The lesson appeared to have been learned this week. As results were published there was no sign of  the kind of protests, rioting, looting, forced evictions and murder that followed the presidential election of 2007.

“All that violence, and no one got anything from it,” said Steven Kimani, a 22-year-old voter in Burnt Forest, one of the places badly affected by the post-election chaos.

The ‘Yes’ team, led by former foes President Mwai Kibaki and Prime Minister Raila Odinga whose agreement to form a power-sharing government brought an end to the killings in 2008, declared victory on Thursday.

Spearheading the ‘No’ campaign was higher education minister William Ruto who conceded defeat saying that Kenyans had spoken.

Ruto denies accusations by human rights groups that he was behind some of the post-election violence committed by his Kalenjin tribe against Kikuyus in the Rift Valley.
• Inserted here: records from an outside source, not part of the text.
Simulation summary

According to transition-state theory on optB88-vdW//r2SCAN+rVV10, the reaction O-H* + Ru(dmpd)2 → O-Ru(dmpd)* + Hdmpd (Ru(dmpd)2 = bis(2,4-dimethylpentadienyl)ruthenium) at a full inhibitor layer of (dimethylamino)trimethylsilane (bound by SiMe3(NMe2) + H* → SiC3H9* + C2H7N; 0.7 per nm²) on methylated amorphous SiO2 (a model of SiOCH), with 2.8 Si-CH3 and 1.4 OH per nm² (1.45 nm² cell, gas at 10 Pa) (remark: not checked against measurements; one patch of a glass that a learned potential made; the slab may have a lower form; with estimated vibrations) has an Arrhenius activation energy for reaction from the adsorbed state (250 °C) of 1.38 eV, a log10 of the surface reaction rate constant relative to the adsorbed state, k in s⁻¹, T = 250 °C of 0.6, a log k$_b$ (base 10, backward reaction, s⁻¹) at 250 °C of 7.0, a k$_B$ T² d ln k$_{des}$/dT for the gaseous product at 250 °C of 1.03 eV, a log10 of the desorption rate constant of the gaseous product in s⁻¹ at 250 °C of 10.0 and a log10 of the reactive uptake coefficient at 250 °C of -10.7.
According to ωB97M-V/SMD//B3LYP-D4, the aqueous cleavage of the Si-Si bond of SiF-Si across the dimer of a nine-atom cage cut from Si(100) and capped with H (a cluster model of silicon) by OH⁻ (3 further explicit waters, etchant at 1 mol/L, associative path) (remark: this method missed its lab check; the change with temperature is unreliable) has an overall free-energy barrier ΔG‡ (80 °C, largest climb from the reactants or any earlier minimum) of 48.1 kJ/mol and a log₁₀(k$_{TST}$/s⁻¹) per bond (80 °C, [etchant] = 1 M) of 5.8.
According to PBEsol ΔSCF on r2SCAN+rVV10 geometries, a Hf atom (bonded to 4 Br) of gaseous hafnium tetrabromide (HfBr4) (isolated-molecule calculation) (remark: its lab check passed, but lacked some of these elements; less sure for a transition metal in a compound) has a Hf 4f7/2 core-level shift with respect to Hf bound to 4 Cl atoms in gaseous HfCl$_4$ of -0.39 eV.
At the HSE level, the H–N complex ($\mathrm{H_{i}}$–$\mathrm{N_{O}}$) in corundum (alumina) (charge -1, spin 1/2, about C1 symmetry, nucleus: O with 4 Al at 1.85 to 1.94 Å and 1 H at 2.03 Å, 2.03 Å from the atom with the most spin) (remark: this charge is never the stable one) shows a l = 1 component of the spin population in the atom's PAW sphere of 0.041 electrons.
At the r2SCAN+rVV10 level, the etch step *Hf + *OH + HCl(g) + H2O(g) → *Hf-Cl + H2O(g) + H2O(g) (HCl turning OH into H2O, with H2O as the proton's relay) on amorphous HfO2 with 6.7 OH per nm² (1.19 nm² cell) (remark: not checked against measurements; one patch of a glass that a learned potential made) shows a co-adsorption energy of both molecules before reaction (negative if bound) of -1.22 eV, an E$_{rxn}$, isolated reactants to isolated products of -0.58 eV, an overall reaction energy at the most favorable site found, separated reactants to separated products of -0.69 eV, a reaction energy with products still adsorbed, relative to the separated reactants of -1.89 eV and a total desorption energy of both gaseous products of 1.32 eV.
According to ωB97M-V//ωB97X-D3(BJ), the gas-phase dissociative electron attachment e⁻ + HfEtCl3 → HfCl3 + C2H5⁻ (remark: not checked against measurements) has a thermochemical threshold at 0 K of 3.44 eV.
At the HSE06 ΔSCF on r2SCAN geometries level, a Ga atom (with a share of the trapped electrons; neighbours O at 1.81, 1.93 and 1.93 Å; nearest metal Ga at 2.52 Å; 1.5 Å from the defect) at an O vacancy (charge 0; the missing O was bonded to 2 Ga and 1 Zn; nearest metals Ga at 1.5 Å, Ga at 1.6 Å, Zn at 2.0 Å, Zn at 2.7 Å and Zn at 3.6 Å) in amorphous Ga-Zn oxide (Ga:Zn = 1:2) (remark: not checked against measurements; a learned potential made the glass) shows a Ga 2p binding energy relative to the average for gallium in the defect-free film of -0.11 eV.
At the PBE0-D3(BJ)//ωB97X-D3(BJ) level, an intermediate of the gas-phase ligand exchange NbCl5 + Al(N(CH3)2)3 → Nb(N(CH3)2)Cl4 + Al(N(CH3)2)2Cl (singlet, both breaking and forming bonds present) (remark: not checked against measurements) shows a relative enthalpy at 298 K (vs. separated reactants) of -140.8 kJ/mol.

His acceptance of defeat will defuse tensions in his Rift Valley stronghold which voted overwhelmingly against the new constitution.

During the campaign, Ruto found unlikely allies in the Christian churches whose leaders urged their congregations to vote down the draft constitution because it permits abortion if the mother’s life is at risk. Church leaders also objected to ‘Khadi’ courts that judge Muslim civil matters saying they open the door to Shariah law in Kenya.

Despite the hope it offers for a fresh start for the country, the constitution is far from a panacea for Kenya’s deep-rooted political malaise as scores of laws — experts reckon around 60 separate pieces of legislation — will have to be passed to make the constitution a reality, leaving plenty of room for political sabotage.

“That will be a challenge because the conservative forces will start regrouping tomorrow,” warned Githongo. “But change will come, grimly and perhaps with the occasional convulsion but, step by step, it will come.”

A few miles outside Eldoret the need for change is all too clear. In front of one of three dozen little wooden crosses sinking into the soil on a plot of fenced-in land in Kiambaa is a spray of marigolds.

The flowers were planted by Grace Mukami, 32, to mark the spot where her eight-year-old daughter burned to death when Kalenjin men set fire to a church full of Kikuyus on New Year’s Day 2008.

The immediate reason for the Kelenjin attack was retaliation for the perceived "theft" of the election by Kibaki, a Kikuyu. The underlying reason was a long-standing belief that Kikuyus are "outsiders" who had taken traditional Kalenjin land in the Rift Valley.

It was the single worst attack of the post-election period and the wounds here are not healed. Just as there were armed officers on guard at polling stations on Wednesday to prevent a possible outbreak of violence, there is a new police post in the middle of Kiambaa’s divided community to deter attacks.

Makumi was voting in favor of the new constitution but feared it may bring little change, saying “It’s the politicians who destroyed the old constitution and they can wreck this one too.”